Analyzing DOI Citations in English Wikipedia

Building on my previous look at book (ISBN) citations used in English Wikipedia using the data recently released I turn to the other prominent citation type in the dataset: DOIs. These DOIs mostly represent journal articles referenced on Wikipedia.

Numbers & Process

Same as the book citation analysis I’m only looking at English (en) citations released.

To gather the data I politely used the CrossRef API to gather data they had for each DOI. This API returned a lot of data that can be aggregated. I was curious about a lot of the same data features found for ISBNs but since the majority of these references are for journal articles it also introduces the notion of publisher and access (not saying that is untrue for monographs, but is more of an issue for journal access)

Citation Type

A DOI can point to anything, but as expected the majority of these DOIs pointed to a journal article:

DOIs by Document Type — View interactive chart

Publisher and Database Access

Who is the gatekeeper for all these referenced articles? I aggregated by publisher and grouped the results:

DOIs by Publisher — View interactive chart

As you would probably expect the largest publisher is Elsevier followed by Springer Nature and Wiley-Blackwell. You can view the full list in this sheet.

But I was also curious as to how you gain access to the articles, so for each publisher I resolved an article’s DOI and took note of what website it resolved to. This is the site that you would need to have institutional access to or pay to view the article (if it is not free or open access). This is different from the publisher stats because multiple publishers might be made available through the same full text service:

DOIs by Database/Full Text access — View Interactive chart

The percentages go up a few points for the large publishers. View full data in this sheet.
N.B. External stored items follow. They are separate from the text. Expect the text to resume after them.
Surrogate-model predictions

According to ML-estimated r2SCAN+rVV10, TiRe(111) on top of Ni3Ge(111) has an interfacial work of separation of 4.22 J/m^2.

Surrogate-model predictions

LaPd$_3$ (100) (Pm$\bar{3}$m)/Ca$_4$Bi$_2$O (001) (I4/mmm) by ML-estimated r2SCAN+rVV10 (remark: this method failed a lab check: work of separation) → work of separation 1.66 J/m²
Bi$_2$S$_3$ (100) (Pnma)/CuInS$_2$ (110) (I$\bar{4}$2d) by ML-estimated r2SCAN+rVV10 → work of separation 0.44 J/m²
I4/mmm Gd2BiO2(101) on C2/m Hf2Te(001) by ML-estimated r2SCAN+rVV10 → work of separation 1.19 J/m²
Ta (110) (Im$\bar{3}$m)/Cu$_3$TaS$_4$ (110) (P$\bar{4}$3m) by ML-estimated r2SCAN+rVV10 (remark: this method failed a lab check: work of separation) → work of separation 2.47 J/m²
PtTe (0001) (R$\bar{3}$m)/GeF$_2$ (101) (P2$_1$2$_1$2$_1$) by ML-estimated r2SCAN+rVV10 (remark: this method failed a lab check: work of separation) → work of separation 0.21 J/m²
WSi$_2$ (110) (I4/mmm)/KF (100) (Fm$\bar{3}$m) by ML-estimated r2SCAN+rVV10 (remark: this method failed a lab check: work of separation) → work of separation 0.51 J/m²
P63/mmc Zr3Al3C5(0001) on P63/mmc AlTi4N3(0001) by ML-estimated r2SCAN+rVV10 → work of separation 3.85 J/m²
P6/mmm MgB2(10-10) on Pna21 MgSiN2(010) by ML-estimated r2SCAN+rVV10 (remark: this method failed a lab check: work of separation) → work of separation 2.35 J/m²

Surrogate-model predictions

formula, functional, remark, work of separation [J/m²]
Pm-3m TaIr3(100) on P6/mmm SrPd5(0001), ML-estimated r²SCAN+rVV10, -, 5.49
film of molybdenum(100) on ruthenium dioxide (110), ML-estimated r²SCAN+rVV10, -, 5.03
C40-structured tantalum disilicide (0001) covered by tantalum(110), ML-estimated r²SCAN+rVV10, "this method has passed no lab check, and failed one on pairs that react", 5.26
film of palladium(100) on CuAu(001), ML-estimated r²SCAN+rVV10, -, 3.96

Rates of course vary from publisher to publisher and journal to journal for individual access. And not all of these articles are behind a paywall, but if you took a pretty lowball price of $25 per article to access, you could estimate it would cost $3.7M dollars to access all the Elsevier content alone. It would be a interesting project to get the access cost for each article and be able to literally put a price on the knowledge cited in English Wikipedia.

Publish Year

Similar to the ISBN results the bulk of the DOIs cited are from 2000–2015

Although I did not investigate the spike in 2015 reference, an outlier in the pattern. View all year data in this sheet.

UPDATE: I did look into the 2015 spike, it appears there was a lot (17,668) of citations added from “IUCN Red List of Threatened Species” 2015 edition. These are fact sheet pages about threatened species, like these: (Gray-bellied night monkey) (Nervous shark)


The most commonly cited journals were science publication:

DOIs by Journal — View interactive chart

View top 10K data in this sheet.

Cited by Others

CrossRef offers a value for the number of other resources that cite the resource in question. So how many times do other journal articles cite this specific article for example.

DOIs by cited count

The results are that most of the DOIs were cited by 0–20 other DOIs.


Here is a link to the data used in this process. It is a new line delimited JSON file of the CrossRef response for each DOI (‘wikidoi’)and the Wikipage it was found on (‘wikipage’)

Download Data (⚠️ 1GB which expands to 4GB)

This data combined with the ISBN data provides are fairly complete view into the materials cited on English Wikipedia. I would like to work with the combined DOI/ISBN data to connect bibliographic systems and the en Wikimedia ecosystem more closely.